More than a year ago, a source disgusted by Foley's behavior was going from newspaper to newspaper, to magazines, to websites with copies of the Foley emails and nobody would run them or investigate. The investigation would have been easy; dozens of pages and hundreds of Washington insiders had the story, or pieces of it - but no one bothered or else they were scared off.
In a fascinating article posted yesterday on the Harper's Blog Ken Silverstein details how he got the emails in June, wrote a story and then had the story killed.
The final draft of Silverstein's story was set to run on June 2. The story reads, "Foley's private life should, under most circumstances, be his own business, but in this case there is a clear question about his behavior with a minor and a congressional employee."
The story's conclusion: "The possibility that he might have used his personal power or political position in inappropriate ways, as the emails suggest, should be brought to public attention."
Harper's didn't publish because the Editor felt, "we didn't have absolute proof that Foley was, as one editor put it, 'anything but creepy.'"
Silverstein was disappointed, but also relieved because there had been the possibility, however unlikely, that he would wrongly accuse Foley of improper conduct, even though independent reporting by Silverstein had turned up another page with an "unsettling encounter" with Foley.
A frustrated Silverstein passed along the emails and related materials to several people who might share them with other media outlets. He then learned the same information was all around and that other people were also contacting reporters. Silverstein's original source apparently had given up on getting the media to cover the story, after getting turned down by everyone.
Silverstein seems to defend Harper's killing of the story by mentioning all the other media outlets who had the story and dropped the ball.
St. Petersburg Times and The Miami Herald had the Foley emails as early as the fall of 2005. The Washington Post, Fox News, The New Republic, Roll Call and Time magazine, as well as Talkingpointsmemo.com and Americablog.com had the story and refused to go with it.
When asked about whether The Washington Post had the story six months earlier, Pat O'Shea of The Washington Post admitted they had the earlier emails (and did not publish), but not the IMs.
Neil Brown, Executive Editor of the St. Petersburg Times, defended his decision to kill the Foley story: "We paid for that restraint last week when we got scooped by an anonymous blogger - not a reporter."
John Aravosis of Americablog explains why he didn't go public sooner. "I had received the emails in July...but I didn't think it was appropriate to publish allegations of pedophilia/child sex predation...until I had all the facts. Shortly after I received the emails, I found out that CREW [Citizens for Responsibility and Ethics in Washington] had also received copies of the emails and had immediately passed them to the FBI."

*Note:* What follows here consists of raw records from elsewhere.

Relaxed point defects in Bi24V2O41 (P222)

Each is one defect in a periodic cell, named by the atoms that it adds and removes. Nearby atoms may have rearranged, and its site needn't be the most stable one. Unless it was free, the lattice is the bulk crystal's, which may come from another functional.

As in place of one V atom (AsBi24O41V), loosely relaxed in r2SCAN:
67
Lattice="0 -10.2655 0 -10.2714 0 0 0 0 -10.322" pbc="T T T"
O -7.596 -6.473 -10.3
O -2.676 -3.794 -10.294
Bi -3.452 -8.56 -10.137
Bi -6.818 -1.704 -10.134
O -9.286 -9.274 -9.304
O -0.981 -0.988 -9.302
O -5.107 -7.702 -8.969
O -5.167 -2.565 -8.965
Bi -6.965 -5.328 -8.58
Bi -3.305 -4.941 -8.574
Bi -0.296 -6.984 -8.499
Bi -9.975 -3.281 -8.499
O -2.101 -8.205 -8.215
O -8.171 -2.059 -8.216
O -1.361 -5.205 -7.805
O -8.908 -5.061 -7.808
O -6.511 -10.196 -7.649
O -3.763 -0.071 -7.648
O -7.194 -7.182 -7.24
O -3.078 -3.085 -7.237
Bi -1.809 -9.989 -6.983
Bi -5.389 -8.435 -7.004
Bi -4.883 -1.837 -7
Bi -8.466 -0.276 -6.985
O -10.206 -7.656 -6.532
O -0.062 -2.607 -6.532
O -4.148 -6.145 -6.132
O -6.113 -4.12 -6.141
Bi -8.44 -6.937 -5.45
Bi -1.827 -3.33 -5.447
O -2.525 -8.892 -5.222
As -5.132 -5.13 -5.164
O -7.747 -1.372 -5.226
O -7.74 -8.891 -5.101
O -2.526 -1.374 -5.101
Bi -1.824 -6.938 -4.875
Bi -8.445 -3.326 -4.875
O -6.138 -6.117 -4.19
O -4.13 -4.135 -4.194
O -0.064 -7.657 -3.787
O -10.206 -2.607 -3.789
Bi -8.46 -9.986 -3.345
Bi -4.88 -8.43 -3.326
Bi -5.386 -1.83 -3.318
Bi -1.809 -0.276 -3.344
O -3.074 -7.184 -3.083
O -7.195 -3.077 -3.083
O -3.765 -10.192 -2.686
O -6.505 -0.069 -2.681
O -8.91 -5.2 -2.521
O -1.359 -5.063 -2.517
O -8.166 -8.203 -2.113
O -2.103 -2.06 -2.11
Bi -9.97 -6.981 -1.821
Bi -3.302 -5.33 -1.751
Bi -6.966 -4.933 -1.754
Bi -0.297 -3.281 -1.822
O -5.163 -7.699 -1.36
O -5.104 -2.565 -1.355
O -0.979 -9.274 -1.023
O -9.289 -0.99 -1.027
Bi -6.816 -8.557 -0.19
Bi -3.453 -1.707 -0.183
O -2.677 -6.475 -0.027
O -7.595 -3.79 -0.028
V -10.269 0.001 -0.003
O -5.133 -0.002 -0.007

As in place of one V atom (AsBi24O41V, charge +2), loosely relaxed in r2SCAN:
67
Lattice="0 -10.2655 0 -10.2714 0 0 0 0 -10.322" pbc="T T T"
O -7.625 -6.511 -10.289
O -7.586 -3.779 -10.306
O -4.564 -0.191 -10.272
Bi -3.322 -8.435 -10.226
O -2.594 -3.692 -10.216
Bi -6.85 -1.784 -9.987
O -1.624 -0.866 -9.557
O -9.64 -9.496 -9.095
O -5.081 -7.793 -9.059
O -5.065 -2.596 -8.97
Bi -0.267 -7.044 -8.514
Bi -6.926 -5.429 -8.527
Bi -3.271 -4.955 -8.507
Bi -9.939 -3.386 -8.428
O -2.147 -8.181 -8.239
O -8.112 -2.144 -8.155
O -1.306 -5.236 -7.813
O -8.885 -5.132 -7.789
O -6.498 -0.009 -7.726
O -3.818 -0.079 -7.477
O -7.224 -7.274 -7.306
O -3.031 -3.117 -7.199
Bi -5.351 -8.53 -7.091
Bi -1.816 -10.003 -7.034
Bi -4.848 -1.911 -6.945
Bi -8.425 -0.323 -6.931
O -10.215 -7.684 -6.534
O -0.009 -2.641 -6.487
O -4.12 -6.137 -6.161
O -6.14 -4.186 -6.182
Bi -8.429 -6.957 -5.49
Bi -1.795 -3.328 -5.38
O -2.457 -8.908 -5.244
As -5.115 -5.13 -5.187
O -7.732 -8.911 -5.089
O -7.697 -1.369 -5.142
O -2.505 -1.379 -5.095
Bi -1.792 -6.935 -4.961
Bi -8.457 -3.308 -4.791
O -6.088 -6.1 -4.16
O -4.128 -4.093 -4.242
O -0.04 -7.601 -3.824
O -10.226 -2.53 -3.731
Bi -4.911 -8.37 -3.42
Bi -1.837 -0.196 -3.407
Bi -8.462 -9.953 -3.333
Bi -5.411 -1.746 -3.307
O -3.084 -7.149 -3.138
O -7.208 -3.012 -3
O -3.804 -10.144 -2.795
O -1.383 -4.985 -2.604
O -6.516 -0.003 -2.586
O -8.923 -5.086 -2.505
O -8.183 -8.129 -2.118
O -2.13 -1.937 -1.976
Bi -10.011 -6.898 -1.866
Bi -3.322 -5.332 -1.88
Bi -6.957 -4.855 -1.77
Bi -0.273 -3.27 -1.784
O -5.184 -7.697 -1.422
O -5.07 -2.595 -1.378
O -0.872 -9.134 -1.091
O -9.465 -1.089 -0.862
Bi -6.863 -8.468 -0.317
Bi -3.42 -1.83 -0.226
O -2.607 -6.314 -0.074
V -0.237 -0.034 -0.007

As in place of one V atom (AsBi24O41V, charge -2), loosely relaxed in r2SCAN:
67
Lattice="0 -10.2655 0 -10.2714 0 0 0 0 -10.322" pbc="T T T"
Bi -7.023 -8.476 -10.287
O -7.596 -3.723 -10.277
Bi -6.734 -1.628 -10.213
O -7.599 -6.415 -10.115
Bi -3.549 -8.606 -10.035
O -0.891 -0.994 -9.287
O -5.212 -2.541 -8.978
O -5.213 -7.654 -8.804
O -8.666 -8.825 -8.654
Bi -3.075 -5.021 -8.691
Bi -9.842 -3.202 -8.573
Bi -10.187 -7.088 -8.429
Bi -6.8 -5.217 -8.433
O -1.739 -8.279 -8.28
O -8.145 -1.849 -8.27
O -1.176 -5.152 -7.864
O -3.631 -0.039 -7.77
O -8.715 -4.872 -7.681
O -6.36 -10.141 -7.452
O -3.007 -3.091 -7.422
Bi -1.654 -10.089 -7.087
Bi -4.752 -1.773 -7.045
Bi -8.409 -0.071 -7.043
O -6.994 -6.92 -6.918
Bi -5.312 -8.331 -6.823
O -0.019 -2.566 -6.594
O -10.041 -7.499 -6.367
O -4.09 -6.125 -6.175
O -6.071 -4.069 -6.122
Bi -1.796 -3.389 -5.604
O -2.42 -8.944 -5.349
O -2.58 -1.462 -5.282
Bi -8.326 -6.812 -5.215
V -5.067 -5.109 -5.169
O -7.7 -1.325 -5.06
O -7.611 -8.759 -4.925
Bi -1.79 -7.012 -4.888
Bi -8.491 -3.243 -4.939
O -4.024 -4.119 -4.251
O -6.039 -6.074 -4.098
O -0.039 -2.675 -3.884
O -0.122 -7.746 -3.668
Bi -5.58 -1.828 -3.382
Bi -1.964 -0.36 -3.429
Bi -8.572 -9.953 -3.314
Bi -5.059 -8.402 -3.196
O -3.149 -7.288 -3.159
O -4 -0.042 -3.052
O -7.356 -3.149 -3.009
O -1.358 -5.2 -2.615
O -6.671 -0.162 -2.537
O -8.95 -5.279 -2.388
O -2.302 -2.243 -2.315
O -8.286 -8.226 -1.933
Bi -0.417 -3.243 -1.876
Bi -3.305 -5.435 -1.82
Bi -10.113 -6.936 -1.744
Bi -7.005 -4.887 -1.659
O -5.186 -2.577 -1.397
O -9.835 -0.985 -1.392
O -5.136 -7.678 -1.222
O -1.958 -9.945 -1.084
Bi -3.404 -1.75 -0.285
As -0.358 -10.142 -0.24
O -2.564 -6.563 -0.164
O -2.543 -3.889 -0.113
O -5.009 -0.082 -0.069

As in place of one V atom (AsBi24O41V, charge -1, atomic moments summing to 0.9 μB), loosely relaxed in r2SCAN:
67
Lattice="0 -10.2655 0 -10.2714 0 0 0 0 -10.322" pbc="T T T"
Bi -7.042 -8.462 -10.299
O -7.604 -3.691 -10.299
Bi -3.529 -8.57 -10.069
O -7.585 -6.4 -10.128
Bi -6.757 -1.681 -10.146
O -0.908 -1.026 -9.293
O -5.203 -2.533 -8.946
O -5.131 -7.66 -8.809
O -8.663 -8.812 -8.682
Bi -3.117 -4.996 -8.624
Bi -9.884 -3.222 -8.561
Bi -10.226 -7.089 -8.468
O -1.802 -8.33 -8.366
Bi -6.816 -5.234 -8.418
O -8.168 -1.867 -8.289
O -1.205 -5.184 -7.841
O -8.749 -4.922 -7.703
O -3.646 -0.052 -7.741
O -6.357 -10.155 -7.501
O -3.012 -3.097 -7.385
Bi -1.665 -10.103 -7.088
Bi -8.403 -0.062 -7.056
O -6.983 -6.953 -6.964
Bi -4.761 -1.774 -7.002
Bi -5.289 -8.359 -6.834
O -0.025 -2.578 -6.585
O -10.078 -7.546 -6.419
O -4.101 -6.132 -6.165
O -6.078 -4.07 -6.11
Bi -1.782 -3.382 -5.558
O -2.418 -8.942 -5.357
Bi -8.35 -6.833 -5.275
O -2.555 -1.447 -5.258
V -5.083 -5.118 -5.157
O -7.687 -1.316 -5.077
O -7.626 -8.771 -4.961
Bi -1.792 -7.007 -4.906
Bi -8.468 -3.236 -4.934
O -4.043 -4.145 -4.209
O -6.078 -6.078 -4.105
O -0.029 -2.667 -3.882
O -0.097 -7.725 -3.703
Bi -5.559 -1.816 -3.354
Bi -1.959 -0.332 -3.423
Bi -8.555 -9.955 -3.32
Bi -5.059 -8.399 -3.206
O -3.138 -7.282 -3.169
O -3.991 -0.026 -3.052
O -7.349 -3.125 -3.002
O -1.359 -5.184 -2.598
O -6.648 -0.135 -2.536
O -8.942 -5.266 -2.404
O -2.283 -2.216 -2.279
O -8.278 -8.225 -1.927
Bi -0.387 -3.232 -1.875
Bi -10.101 -6.928 -1.772
Bi -3.315 -5.439 -1.841
Bi -7 -4.876 -1.681
O -5.17 -2.542 -1.36
O -9.861 -0.95 -1.394
O -5.102 -7.668 -1.228
O -1.982 -9.89 -1.027
Bi -3.349 -1.79 -0.268
As -0.357 -10.131 -0.204
O -2.589 -6.61 -0.159
O -4.911 -10.261 -0.079
O -2.554 -3.929 -0.086

As in place of one V atom (AsBi24O41V, charge +1, atomic moments summing to 0.9 μB), loosely relaxed in r2SCAN:
67
Lattice="0 -10.2655 0 -10.2714 0 0 0 0 -10.322" pbc="T T T"
O -7.605 -6.509 -10.288
O -2.659 -3.77 -10.26
Bi -3.377 -8.489 -10.173
Bi -6.887 -1.78 -10.05
O -1.165 -0.894 -9.398
O -9.342 -9.329 -9.272
O -5.082 -7.731 -9.008
O -5.176 -2.603 -8.943
Bi -0.261 -7.017 -8.511
Bi -6.948 -5.381 -8.54
Bi -3.288 -4.952 -8.538
Bi -9.992 -3.346 -8.457
O -2.089 -8.217 -8.241
O -8.196 -2.079 -8.201
O -1.337 -5.23 -7.804
O -8.901 -5.094 -7.793
O -6.509 -10.24 -7.681
O -3.786 -0.098 -7.607
O -7.201 -7.233 -7.272
O -3.061 -3.099 -7.227
Bi -5.367 -8.489 -7.052
Bi -1.815 -10.017 -7.005
Bi -4.878 -1.882 -6.971
Bi -8.46 -0.279 -6.965
O -10.191 -7.677 -6.537
O -0.057 -2.639 -6.5
O -6.147 -4.18 -6.186
O -4.12 -6.163 -6.129
Bi -8.43 -6.946 -5.463
Bi -1.841 -3.329 -5.401
O -2.511 -8.901 -5.235
V -5.127 -5.134 -5.169
O -7.741 -1.363 -5.194
O -7.726 -8.897 -5.093
O -2.54 -1.375 -5.093
Bi -1.809 -6.945 -4.925
Bi -8.476 -3.306 -4.832
O -4.133 -4.073 -4.229
O -6.105 -6.114 -4.13
O -0.041 -7.623 -3.809
O -10.229 -2.56 -3.755
Bi -4.868 -8.396 -3.372
Bi -1.814 -0.249 -3.358
Bi -8.458 -9.976 -3.34
Bi -5.398 -1.785 -3.286
O -3.056 -7.165 -3.102
O -7.224 -3.026 -3.038
O -3.774 -10.163 -2.715
O -6.508 -0.023 -2.629
O -8.912 -5.152 -2.533
O -1.37 -5.014 -2.548
O -8.189 -8.184 -2.083
O -2.105 -1.997 -2.033
Bi -10 -6.936 -1.842
Bi -3.31 -5.322 -1.811
Bi -6.964 -4.874 -1.78
Bi -0.295 -3.256 -1.789
O -5.151 -7.695 -1.387
O -5.111 -2.599 -1.354
O -0.91 -9.212 -1.072
O -9.333 -1.018 -0.962
Bi -6.842 -8.492 -0.273
Bi -3.461 -1.771 -0.181
O -2.658 -6.419 -0.058
As -0.047 -10.251 -0.016
O -7.634 -3.8 -0.007
O -4.989 -0.08 -0.001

The emails were first posted on a website titled Stop Sexual Predators. Foley's election opponent seized on it and called for an investigation. ABCnews.com ran with the story -- which turned into a political tsunami that led former pages to come forward with the stunning set of sexually explicit instant messages.
Executive Editor Brown continues, "Nobody in the news business likes to get scooped. We're not happy about it. We're also not alone."
He's certainly right about that. Apparently newspapers and the media are like sheep and only feel comfortable moving with the mainstream herd.
Why was the Harper's source unable to get any media outlet interested in a story that has now taken on global proportions? Was this political correctness run amuck? Was it a fear of appearing homophobic?
Those media outlets that killed the story say that the emails themselves were not completely conclusive. But backup and substantiation would have taken only a few phone calls. Dozens of Washington insiders and former pages were begging anybody to get the story out.
The Foley story - of at least a wannabe predator, who occasionally "got lucky" - was common knowledge in congressional corridors among the pages, the Republican Leadership, the House Clerk and many congressmen. How come all the great reporters couldn't check the story out?
What's wrong with these people? The more troubling question is: what other stories are out there that are not getting published?